- [EXCERPTED PASSAGE]:
[Start of section]

To submit a job to the queue
For example, to request two nodes anywhere on Niagara, use
#SBATCH -l nodes=2:ppn=8,walltime=1:00:00
For two nodes using DDR, use
#PBS -l nodes=2:ddr:ppn=8,walltime=1:00:00
To get two nodes using QDR, instead, you would use
#PBS -l nodes=2:qdr:ppn=8,walltime=1:00:00
debug
A debug queue has been set up primarily for code developers to quickly test and evaluate their codes and configurations without having to wait in the batch queue. There are 10 nodes currently reserved for the debug queue. It has quite restrictive limits to promote high turnover and availability thus a user can only use 2 nodes (16 cores) for 2 hours, to a maximum of 8 nodes (64 cores) for 1/2 an hour and can only have one job in the debug queue at a time. There is no minimum time limit on this queue.
$ qsub -l nodes=1:ppn=8,walltime=1:00:00 -q debug -I
Job Info
To see all jobs queued on a system use
$ showq
Three sections are shown; running, idle, and blocked. Idle jobs are commonly referred to as queued jobs as they meet all the requirements, however they are waiting for available resources. Blocked jobs are either caused by improper resource requests or more commonly by exceeding a user or groups allowable resources. For example if you are allowed to submit 10 jobs and you submit 20, the first 10 jobs will be submitted properly and either run right away or be queued, however the other 10 jobs will be blocked and the jobs won't be submitted to the queue until one of the first 10 finishes.
Available Resources
Determining when your job will run can be tricky as it involves a combination of queue type, node type, system reservations, and job priority. The following commands are provided to help you figure out what resources are currently available, however they may not tell you exactly when your job will run for the aforementioned reasons.

[End of section]

According to the job queue excerpt, how many nodes are currently reserved for the debug queue?

- [ENTRIES SUPPLIED]:
[Start of section]

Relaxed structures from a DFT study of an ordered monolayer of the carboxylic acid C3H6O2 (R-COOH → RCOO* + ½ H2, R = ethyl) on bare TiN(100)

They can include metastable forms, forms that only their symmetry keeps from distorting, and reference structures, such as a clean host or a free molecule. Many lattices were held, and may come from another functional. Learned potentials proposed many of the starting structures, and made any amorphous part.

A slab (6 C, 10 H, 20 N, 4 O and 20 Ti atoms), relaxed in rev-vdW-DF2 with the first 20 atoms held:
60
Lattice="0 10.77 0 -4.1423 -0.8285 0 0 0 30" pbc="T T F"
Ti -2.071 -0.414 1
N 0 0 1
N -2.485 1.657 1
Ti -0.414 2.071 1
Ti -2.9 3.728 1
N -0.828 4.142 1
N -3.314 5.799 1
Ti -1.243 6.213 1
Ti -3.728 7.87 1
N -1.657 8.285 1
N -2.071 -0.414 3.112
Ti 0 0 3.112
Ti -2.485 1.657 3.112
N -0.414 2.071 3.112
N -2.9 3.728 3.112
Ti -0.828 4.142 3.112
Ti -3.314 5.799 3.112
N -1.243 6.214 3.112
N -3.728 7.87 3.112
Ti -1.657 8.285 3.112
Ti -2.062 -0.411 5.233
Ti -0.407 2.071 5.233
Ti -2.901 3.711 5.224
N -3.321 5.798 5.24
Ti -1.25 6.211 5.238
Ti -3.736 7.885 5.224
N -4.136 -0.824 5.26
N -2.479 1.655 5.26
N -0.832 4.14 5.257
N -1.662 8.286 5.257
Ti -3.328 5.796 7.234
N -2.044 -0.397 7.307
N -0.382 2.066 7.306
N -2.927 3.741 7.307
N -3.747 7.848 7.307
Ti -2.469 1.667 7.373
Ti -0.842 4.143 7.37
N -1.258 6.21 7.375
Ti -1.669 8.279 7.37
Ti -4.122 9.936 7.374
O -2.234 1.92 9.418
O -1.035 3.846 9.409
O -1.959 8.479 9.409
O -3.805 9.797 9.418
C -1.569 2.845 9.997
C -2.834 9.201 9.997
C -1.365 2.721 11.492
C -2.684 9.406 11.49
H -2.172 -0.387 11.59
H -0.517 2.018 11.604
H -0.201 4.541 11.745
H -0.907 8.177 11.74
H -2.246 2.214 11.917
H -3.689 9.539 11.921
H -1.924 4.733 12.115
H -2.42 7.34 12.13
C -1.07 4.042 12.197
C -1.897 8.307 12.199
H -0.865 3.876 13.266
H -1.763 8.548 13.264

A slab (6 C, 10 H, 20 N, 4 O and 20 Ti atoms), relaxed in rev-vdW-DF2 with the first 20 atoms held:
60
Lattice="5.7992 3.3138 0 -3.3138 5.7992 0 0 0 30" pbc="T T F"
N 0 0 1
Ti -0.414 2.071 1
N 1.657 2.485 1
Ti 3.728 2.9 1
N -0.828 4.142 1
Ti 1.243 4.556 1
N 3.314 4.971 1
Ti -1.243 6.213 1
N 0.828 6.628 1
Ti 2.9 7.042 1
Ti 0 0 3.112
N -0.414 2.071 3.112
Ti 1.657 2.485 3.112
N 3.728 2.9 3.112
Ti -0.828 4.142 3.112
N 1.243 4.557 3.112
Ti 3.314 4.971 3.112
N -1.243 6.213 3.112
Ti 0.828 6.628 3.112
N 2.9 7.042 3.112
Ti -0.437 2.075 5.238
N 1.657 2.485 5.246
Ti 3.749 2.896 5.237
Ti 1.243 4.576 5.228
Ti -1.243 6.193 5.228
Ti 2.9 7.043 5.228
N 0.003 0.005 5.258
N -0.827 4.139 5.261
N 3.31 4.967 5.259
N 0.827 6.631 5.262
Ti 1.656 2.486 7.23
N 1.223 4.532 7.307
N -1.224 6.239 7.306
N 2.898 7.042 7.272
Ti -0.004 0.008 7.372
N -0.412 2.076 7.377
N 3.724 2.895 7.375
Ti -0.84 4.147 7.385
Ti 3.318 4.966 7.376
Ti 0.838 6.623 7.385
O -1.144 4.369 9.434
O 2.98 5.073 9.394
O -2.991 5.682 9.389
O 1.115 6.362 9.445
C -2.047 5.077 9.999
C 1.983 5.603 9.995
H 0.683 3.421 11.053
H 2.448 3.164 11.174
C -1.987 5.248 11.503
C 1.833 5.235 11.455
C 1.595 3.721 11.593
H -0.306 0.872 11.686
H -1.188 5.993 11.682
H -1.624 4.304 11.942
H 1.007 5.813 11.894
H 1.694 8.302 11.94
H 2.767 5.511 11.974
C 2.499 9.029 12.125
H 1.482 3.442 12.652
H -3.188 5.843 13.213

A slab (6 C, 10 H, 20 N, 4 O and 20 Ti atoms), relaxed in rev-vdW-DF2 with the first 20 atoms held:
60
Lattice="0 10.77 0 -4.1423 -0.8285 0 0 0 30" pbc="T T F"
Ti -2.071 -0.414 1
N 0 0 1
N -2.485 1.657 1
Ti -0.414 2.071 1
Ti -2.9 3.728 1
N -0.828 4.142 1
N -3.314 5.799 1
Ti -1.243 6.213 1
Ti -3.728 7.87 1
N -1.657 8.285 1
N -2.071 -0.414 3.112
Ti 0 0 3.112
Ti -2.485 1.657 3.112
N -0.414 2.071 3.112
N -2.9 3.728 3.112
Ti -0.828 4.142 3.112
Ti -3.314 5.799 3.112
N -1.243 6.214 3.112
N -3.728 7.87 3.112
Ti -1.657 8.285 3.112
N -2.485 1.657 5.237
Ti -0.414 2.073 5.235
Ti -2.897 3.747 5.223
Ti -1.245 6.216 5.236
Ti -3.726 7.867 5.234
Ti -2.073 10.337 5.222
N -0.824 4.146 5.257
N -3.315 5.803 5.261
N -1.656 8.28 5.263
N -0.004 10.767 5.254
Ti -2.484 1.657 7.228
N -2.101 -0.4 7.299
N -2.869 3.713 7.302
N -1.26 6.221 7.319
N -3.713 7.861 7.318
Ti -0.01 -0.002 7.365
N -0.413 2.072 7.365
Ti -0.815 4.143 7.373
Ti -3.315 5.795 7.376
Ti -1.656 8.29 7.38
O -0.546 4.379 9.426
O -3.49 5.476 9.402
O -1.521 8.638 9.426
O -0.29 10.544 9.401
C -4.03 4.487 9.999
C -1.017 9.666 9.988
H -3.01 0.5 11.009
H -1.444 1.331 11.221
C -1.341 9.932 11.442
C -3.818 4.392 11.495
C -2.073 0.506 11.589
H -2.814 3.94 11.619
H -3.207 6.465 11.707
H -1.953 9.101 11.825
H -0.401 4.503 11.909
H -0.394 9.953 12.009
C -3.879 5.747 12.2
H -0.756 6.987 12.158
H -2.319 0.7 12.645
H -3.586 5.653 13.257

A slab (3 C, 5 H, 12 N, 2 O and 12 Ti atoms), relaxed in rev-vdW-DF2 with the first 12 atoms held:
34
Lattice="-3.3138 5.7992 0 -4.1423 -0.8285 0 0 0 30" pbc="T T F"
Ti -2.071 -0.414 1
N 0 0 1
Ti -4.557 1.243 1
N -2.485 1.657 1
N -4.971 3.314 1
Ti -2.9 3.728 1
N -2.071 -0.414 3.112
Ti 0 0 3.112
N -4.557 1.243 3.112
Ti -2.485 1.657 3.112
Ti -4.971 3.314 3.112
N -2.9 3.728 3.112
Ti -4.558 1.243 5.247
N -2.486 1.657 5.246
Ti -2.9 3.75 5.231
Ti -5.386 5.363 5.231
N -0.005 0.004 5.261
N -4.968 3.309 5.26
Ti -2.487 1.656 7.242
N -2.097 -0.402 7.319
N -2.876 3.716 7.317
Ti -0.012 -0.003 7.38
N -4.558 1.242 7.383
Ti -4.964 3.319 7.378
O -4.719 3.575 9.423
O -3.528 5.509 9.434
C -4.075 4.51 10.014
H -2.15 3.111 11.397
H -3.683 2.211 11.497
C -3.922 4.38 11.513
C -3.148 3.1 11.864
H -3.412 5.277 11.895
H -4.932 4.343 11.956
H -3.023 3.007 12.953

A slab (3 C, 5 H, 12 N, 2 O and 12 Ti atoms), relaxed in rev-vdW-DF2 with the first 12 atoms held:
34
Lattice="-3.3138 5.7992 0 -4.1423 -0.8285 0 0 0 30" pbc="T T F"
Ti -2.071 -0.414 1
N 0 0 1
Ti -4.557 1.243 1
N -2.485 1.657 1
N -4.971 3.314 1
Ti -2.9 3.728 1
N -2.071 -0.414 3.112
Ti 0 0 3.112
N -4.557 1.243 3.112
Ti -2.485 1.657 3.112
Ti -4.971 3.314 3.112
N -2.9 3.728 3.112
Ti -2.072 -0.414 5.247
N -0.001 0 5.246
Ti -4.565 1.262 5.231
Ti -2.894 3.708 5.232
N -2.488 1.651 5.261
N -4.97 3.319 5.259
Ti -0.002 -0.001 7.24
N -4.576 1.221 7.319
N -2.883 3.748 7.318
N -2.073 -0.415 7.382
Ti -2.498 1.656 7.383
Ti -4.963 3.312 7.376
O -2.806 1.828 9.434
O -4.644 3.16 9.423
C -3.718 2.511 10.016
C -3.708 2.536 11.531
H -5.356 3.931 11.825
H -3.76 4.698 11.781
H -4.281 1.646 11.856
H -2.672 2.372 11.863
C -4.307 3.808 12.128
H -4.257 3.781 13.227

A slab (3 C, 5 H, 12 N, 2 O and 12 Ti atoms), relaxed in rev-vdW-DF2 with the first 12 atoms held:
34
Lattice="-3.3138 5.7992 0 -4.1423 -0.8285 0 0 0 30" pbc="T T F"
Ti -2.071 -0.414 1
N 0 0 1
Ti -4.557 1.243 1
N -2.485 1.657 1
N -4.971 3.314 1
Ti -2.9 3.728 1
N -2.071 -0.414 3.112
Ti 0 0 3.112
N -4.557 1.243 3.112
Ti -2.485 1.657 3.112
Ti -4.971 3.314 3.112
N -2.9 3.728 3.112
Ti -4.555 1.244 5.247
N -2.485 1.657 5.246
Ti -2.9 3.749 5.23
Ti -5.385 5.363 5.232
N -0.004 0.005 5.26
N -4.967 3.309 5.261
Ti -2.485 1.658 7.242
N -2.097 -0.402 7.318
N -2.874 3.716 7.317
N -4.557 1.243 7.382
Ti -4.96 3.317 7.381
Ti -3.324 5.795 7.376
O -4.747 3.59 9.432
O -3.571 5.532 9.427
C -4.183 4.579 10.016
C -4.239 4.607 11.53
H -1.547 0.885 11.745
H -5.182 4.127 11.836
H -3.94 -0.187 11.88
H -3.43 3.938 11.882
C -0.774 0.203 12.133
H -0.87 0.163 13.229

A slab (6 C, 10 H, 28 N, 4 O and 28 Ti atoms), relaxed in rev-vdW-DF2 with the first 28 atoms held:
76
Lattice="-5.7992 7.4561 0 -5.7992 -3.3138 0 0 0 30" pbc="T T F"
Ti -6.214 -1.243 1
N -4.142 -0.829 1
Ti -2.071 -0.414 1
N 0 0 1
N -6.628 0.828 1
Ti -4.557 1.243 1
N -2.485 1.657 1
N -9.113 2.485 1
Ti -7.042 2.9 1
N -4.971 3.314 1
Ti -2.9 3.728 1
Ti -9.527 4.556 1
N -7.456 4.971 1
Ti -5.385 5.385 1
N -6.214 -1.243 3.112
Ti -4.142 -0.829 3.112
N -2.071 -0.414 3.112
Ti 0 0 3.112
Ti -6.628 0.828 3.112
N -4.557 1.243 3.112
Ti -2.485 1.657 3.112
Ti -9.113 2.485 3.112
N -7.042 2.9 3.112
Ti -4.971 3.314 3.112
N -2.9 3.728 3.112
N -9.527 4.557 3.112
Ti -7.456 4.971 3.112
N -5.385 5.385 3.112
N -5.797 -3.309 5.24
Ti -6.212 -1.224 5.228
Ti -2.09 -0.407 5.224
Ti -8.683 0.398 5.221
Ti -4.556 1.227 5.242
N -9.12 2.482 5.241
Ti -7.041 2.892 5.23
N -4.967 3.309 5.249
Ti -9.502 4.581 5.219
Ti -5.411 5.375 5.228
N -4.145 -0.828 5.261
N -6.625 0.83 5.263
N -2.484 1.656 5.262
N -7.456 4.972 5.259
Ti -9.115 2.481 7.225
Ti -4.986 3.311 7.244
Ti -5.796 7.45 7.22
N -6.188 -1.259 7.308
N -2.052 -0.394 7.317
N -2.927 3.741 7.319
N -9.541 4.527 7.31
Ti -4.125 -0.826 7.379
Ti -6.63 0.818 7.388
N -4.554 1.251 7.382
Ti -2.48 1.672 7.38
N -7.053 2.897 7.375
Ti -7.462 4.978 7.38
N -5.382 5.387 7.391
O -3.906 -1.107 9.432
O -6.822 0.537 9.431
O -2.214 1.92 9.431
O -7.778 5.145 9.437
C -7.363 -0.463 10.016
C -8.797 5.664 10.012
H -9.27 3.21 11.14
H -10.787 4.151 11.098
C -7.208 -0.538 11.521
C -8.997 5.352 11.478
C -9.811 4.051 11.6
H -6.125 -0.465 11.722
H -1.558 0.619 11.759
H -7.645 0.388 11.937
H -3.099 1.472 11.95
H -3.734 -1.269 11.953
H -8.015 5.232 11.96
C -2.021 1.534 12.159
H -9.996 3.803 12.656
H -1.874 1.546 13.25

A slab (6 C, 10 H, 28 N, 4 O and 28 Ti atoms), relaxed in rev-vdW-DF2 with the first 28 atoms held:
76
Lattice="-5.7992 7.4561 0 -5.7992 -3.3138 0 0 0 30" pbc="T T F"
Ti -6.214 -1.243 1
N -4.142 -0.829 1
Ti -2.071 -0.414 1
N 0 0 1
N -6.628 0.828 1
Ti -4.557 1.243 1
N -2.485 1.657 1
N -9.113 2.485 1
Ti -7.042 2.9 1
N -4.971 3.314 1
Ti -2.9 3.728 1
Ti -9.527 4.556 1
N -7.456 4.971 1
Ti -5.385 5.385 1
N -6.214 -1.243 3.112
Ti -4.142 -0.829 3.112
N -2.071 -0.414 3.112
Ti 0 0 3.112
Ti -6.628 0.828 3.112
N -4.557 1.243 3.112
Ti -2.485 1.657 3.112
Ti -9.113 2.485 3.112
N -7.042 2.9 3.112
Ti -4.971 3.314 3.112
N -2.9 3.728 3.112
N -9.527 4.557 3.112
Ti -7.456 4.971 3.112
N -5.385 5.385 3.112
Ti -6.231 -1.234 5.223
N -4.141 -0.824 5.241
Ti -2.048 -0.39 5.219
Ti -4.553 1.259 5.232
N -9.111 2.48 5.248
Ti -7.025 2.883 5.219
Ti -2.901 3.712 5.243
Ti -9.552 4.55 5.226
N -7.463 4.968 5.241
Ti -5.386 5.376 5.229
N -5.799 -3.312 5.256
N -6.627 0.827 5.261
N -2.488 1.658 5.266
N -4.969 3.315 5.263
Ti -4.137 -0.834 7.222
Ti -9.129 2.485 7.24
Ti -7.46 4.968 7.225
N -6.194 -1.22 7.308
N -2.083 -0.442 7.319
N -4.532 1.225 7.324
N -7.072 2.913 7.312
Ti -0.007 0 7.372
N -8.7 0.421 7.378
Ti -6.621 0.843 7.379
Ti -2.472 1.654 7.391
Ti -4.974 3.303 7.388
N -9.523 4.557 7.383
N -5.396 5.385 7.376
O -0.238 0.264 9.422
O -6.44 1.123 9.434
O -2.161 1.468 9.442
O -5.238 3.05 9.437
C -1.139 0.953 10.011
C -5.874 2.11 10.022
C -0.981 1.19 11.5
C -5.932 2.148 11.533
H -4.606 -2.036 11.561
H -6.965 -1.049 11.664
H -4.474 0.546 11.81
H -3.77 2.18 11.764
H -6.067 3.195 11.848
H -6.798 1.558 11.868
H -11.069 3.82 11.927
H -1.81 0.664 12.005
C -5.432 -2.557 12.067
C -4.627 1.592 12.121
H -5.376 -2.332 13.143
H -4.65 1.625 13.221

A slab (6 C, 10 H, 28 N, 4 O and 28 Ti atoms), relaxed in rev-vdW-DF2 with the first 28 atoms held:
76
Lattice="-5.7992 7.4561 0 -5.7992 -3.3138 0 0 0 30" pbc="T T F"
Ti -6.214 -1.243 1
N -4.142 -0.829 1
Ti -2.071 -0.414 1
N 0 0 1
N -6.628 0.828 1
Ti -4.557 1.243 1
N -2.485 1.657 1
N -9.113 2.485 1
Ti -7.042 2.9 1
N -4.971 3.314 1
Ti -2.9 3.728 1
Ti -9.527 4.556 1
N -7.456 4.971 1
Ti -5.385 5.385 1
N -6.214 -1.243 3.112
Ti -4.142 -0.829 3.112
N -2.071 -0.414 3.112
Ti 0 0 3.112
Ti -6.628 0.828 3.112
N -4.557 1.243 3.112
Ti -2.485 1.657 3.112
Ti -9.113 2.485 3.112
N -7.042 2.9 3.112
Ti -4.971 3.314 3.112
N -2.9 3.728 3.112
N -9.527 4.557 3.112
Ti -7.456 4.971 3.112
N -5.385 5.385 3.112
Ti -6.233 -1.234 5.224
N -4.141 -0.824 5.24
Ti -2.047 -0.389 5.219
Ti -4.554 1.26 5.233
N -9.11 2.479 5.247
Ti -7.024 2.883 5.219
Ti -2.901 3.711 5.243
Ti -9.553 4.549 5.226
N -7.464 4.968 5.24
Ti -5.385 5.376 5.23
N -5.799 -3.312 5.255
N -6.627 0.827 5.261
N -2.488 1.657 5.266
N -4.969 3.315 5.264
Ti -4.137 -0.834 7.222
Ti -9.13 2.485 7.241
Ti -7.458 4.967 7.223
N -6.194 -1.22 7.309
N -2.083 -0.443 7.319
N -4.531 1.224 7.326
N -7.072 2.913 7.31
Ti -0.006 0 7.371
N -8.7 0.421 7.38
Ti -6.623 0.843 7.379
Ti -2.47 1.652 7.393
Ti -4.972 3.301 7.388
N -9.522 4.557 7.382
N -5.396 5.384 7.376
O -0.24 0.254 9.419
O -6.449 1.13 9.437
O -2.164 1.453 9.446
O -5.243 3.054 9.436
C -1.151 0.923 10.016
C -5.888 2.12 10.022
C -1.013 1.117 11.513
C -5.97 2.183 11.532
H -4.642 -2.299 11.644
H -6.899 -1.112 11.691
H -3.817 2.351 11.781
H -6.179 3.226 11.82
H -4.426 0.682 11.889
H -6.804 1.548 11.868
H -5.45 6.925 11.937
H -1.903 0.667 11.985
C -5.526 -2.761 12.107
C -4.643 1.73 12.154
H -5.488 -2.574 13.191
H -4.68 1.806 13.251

[End of section]
[Start of section]

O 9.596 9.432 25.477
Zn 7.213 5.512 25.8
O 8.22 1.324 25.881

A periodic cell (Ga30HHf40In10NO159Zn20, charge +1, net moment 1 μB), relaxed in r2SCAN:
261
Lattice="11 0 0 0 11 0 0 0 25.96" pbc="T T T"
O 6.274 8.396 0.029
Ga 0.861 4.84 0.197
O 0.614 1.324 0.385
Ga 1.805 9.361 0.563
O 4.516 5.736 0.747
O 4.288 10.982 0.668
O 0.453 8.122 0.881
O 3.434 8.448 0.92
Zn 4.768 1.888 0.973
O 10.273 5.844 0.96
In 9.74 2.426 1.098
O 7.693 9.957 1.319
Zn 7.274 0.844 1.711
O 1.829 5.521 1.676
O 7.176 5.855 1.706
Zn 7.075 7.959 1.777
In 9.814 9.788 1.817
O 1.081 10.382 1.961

[End of section]
[Start of section]

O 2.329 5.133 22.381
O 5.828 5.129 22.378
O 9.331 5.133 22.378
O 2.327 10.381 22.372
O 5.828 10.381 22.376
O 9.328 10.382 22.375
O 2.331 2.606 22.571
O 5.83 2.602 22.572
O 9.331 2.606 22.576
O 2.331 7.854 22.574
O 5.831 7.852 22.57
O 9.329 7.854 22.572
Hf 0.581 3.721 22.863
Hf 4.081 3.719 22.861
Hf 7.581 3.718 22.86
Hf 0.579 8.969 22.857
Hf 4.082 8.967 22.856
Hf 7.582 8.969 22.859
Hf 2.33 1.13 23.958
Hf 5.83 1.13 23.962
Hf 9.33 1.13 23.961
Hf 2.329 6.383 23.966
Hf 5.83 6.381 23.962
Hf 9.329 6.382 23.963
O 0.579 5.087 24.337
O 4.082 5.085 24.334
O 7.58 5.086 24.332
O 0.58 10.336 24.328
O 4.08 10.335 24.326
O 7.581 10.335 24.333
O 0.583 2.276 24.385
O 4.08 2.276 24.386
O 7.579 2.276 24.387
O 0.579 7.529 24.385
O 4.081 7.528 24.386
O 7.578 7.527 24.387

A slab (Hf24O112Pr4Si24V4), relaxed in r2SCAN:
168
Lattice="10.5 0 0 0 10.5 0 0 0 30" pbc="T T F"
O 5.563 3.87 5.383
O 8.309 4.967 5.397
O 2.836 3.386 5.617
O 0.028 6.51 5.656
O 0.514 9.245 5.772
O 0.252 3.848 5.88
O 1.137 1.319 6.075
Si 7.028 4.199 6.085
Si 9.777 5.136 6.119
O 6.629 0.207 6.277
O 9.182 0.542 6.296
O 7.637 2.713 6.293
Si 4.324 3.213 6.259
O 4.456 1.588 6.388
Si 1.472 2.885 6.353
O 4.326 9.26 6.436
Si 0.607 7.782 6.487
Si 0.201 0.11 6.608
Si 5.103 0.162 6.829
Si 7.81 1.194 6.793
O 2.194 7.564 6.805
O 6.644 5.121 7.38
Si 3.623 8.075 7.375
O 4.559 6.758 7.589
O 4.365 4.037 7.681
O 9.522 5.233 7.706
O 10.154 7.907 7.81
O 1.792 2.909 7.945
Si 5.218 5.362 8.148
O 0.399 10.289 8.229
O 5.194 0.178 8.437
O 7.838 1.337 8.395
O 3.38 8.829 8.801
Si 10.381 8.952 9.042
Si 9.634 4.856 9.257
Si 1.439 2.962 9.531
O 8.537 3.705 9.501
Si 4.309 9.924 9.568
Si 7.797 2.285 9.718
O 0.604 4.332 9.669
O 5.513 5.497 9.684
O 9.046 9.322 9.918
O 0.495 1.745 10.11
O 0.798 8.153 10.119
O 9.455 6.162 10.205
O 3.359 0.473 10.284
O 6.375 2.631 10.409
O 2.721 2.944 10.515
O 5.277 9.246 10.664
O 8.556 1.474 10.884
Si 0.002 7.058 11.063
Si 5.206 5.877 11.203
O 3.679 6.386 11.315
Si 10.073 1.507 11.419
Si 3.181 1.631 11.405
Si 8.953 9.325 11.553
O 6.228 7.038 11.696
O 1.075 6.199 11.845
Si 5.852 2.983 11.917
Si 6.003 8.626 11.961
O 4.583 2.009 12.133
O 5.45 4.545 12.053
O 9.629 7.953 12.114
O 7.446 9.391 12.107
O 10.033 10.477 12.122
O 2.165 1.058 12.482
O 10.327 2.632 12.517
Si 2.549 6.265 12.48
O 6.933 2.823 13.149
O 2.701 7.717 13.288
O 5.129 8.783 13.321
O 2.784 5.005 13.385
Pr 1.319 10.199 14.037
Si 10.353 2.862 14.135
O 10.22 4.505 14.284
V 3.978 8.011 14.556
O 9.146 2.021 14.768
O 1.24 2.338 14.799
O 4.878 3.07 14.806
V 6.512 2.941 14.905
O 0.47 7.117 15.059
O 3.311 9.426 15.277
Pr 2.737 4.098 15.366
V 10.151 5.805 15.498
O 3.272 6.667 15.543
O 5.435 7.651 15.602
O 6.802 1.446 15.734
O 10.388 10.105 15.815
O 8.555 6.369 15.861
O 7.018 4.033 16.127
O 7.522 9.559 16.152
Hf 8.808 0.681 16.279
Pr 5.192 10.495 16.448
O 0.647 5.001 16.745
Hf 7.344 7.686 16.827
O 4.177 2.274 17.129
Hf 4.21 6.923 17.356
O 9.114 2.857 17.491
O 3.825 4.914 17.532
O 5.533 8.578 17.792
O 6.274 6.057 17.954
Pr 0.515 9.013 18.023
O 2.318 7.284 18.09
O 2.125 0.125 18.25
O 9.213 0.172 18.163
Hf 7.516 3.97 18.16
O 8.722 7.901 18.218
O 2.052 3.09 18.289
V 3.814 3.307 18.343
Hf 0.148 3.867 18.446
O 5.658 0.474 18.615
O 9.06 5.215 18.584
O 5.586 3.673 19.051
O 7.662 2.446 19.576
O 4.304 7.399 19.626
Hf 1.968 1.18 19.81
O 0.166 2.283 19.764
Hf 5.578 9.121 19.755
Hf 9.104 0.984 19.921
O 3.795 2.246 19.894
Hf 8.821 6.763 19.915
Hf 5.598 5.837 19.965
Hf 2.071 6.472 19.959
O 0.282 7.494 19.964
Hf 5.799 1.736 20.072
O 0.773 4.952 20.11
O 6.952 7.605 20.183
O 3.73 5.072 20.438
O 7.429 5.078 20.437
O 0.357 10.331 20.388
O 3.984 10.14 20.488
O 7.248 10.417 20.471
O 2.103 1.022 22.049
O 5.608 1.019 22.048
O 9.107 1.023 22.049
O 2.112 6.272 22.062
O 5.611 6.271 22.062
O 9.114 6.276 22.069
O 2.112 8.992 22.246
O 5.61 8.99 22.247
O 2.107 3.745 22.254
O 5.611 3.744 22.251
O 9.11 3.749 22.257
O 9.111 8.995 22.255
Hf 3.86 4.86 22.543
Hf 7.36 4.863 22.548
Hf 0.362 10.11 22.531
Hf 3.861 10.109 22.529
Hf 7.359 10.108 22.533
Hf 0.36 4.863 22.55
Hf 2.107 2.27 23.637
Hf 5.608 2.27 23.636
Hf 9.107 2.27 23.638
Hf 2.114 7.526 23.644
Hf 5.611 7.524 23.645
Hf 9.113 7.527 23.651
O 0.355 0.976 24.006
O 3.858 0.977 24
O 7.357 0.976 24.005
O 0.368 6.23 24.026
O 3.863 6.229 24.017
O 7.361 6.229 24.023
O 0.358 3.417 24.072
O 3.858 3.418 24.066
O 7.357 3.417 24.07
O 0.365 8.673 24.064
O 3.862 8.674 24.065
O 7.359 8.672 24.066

[End of section]

- [REPLY]: 10 nodes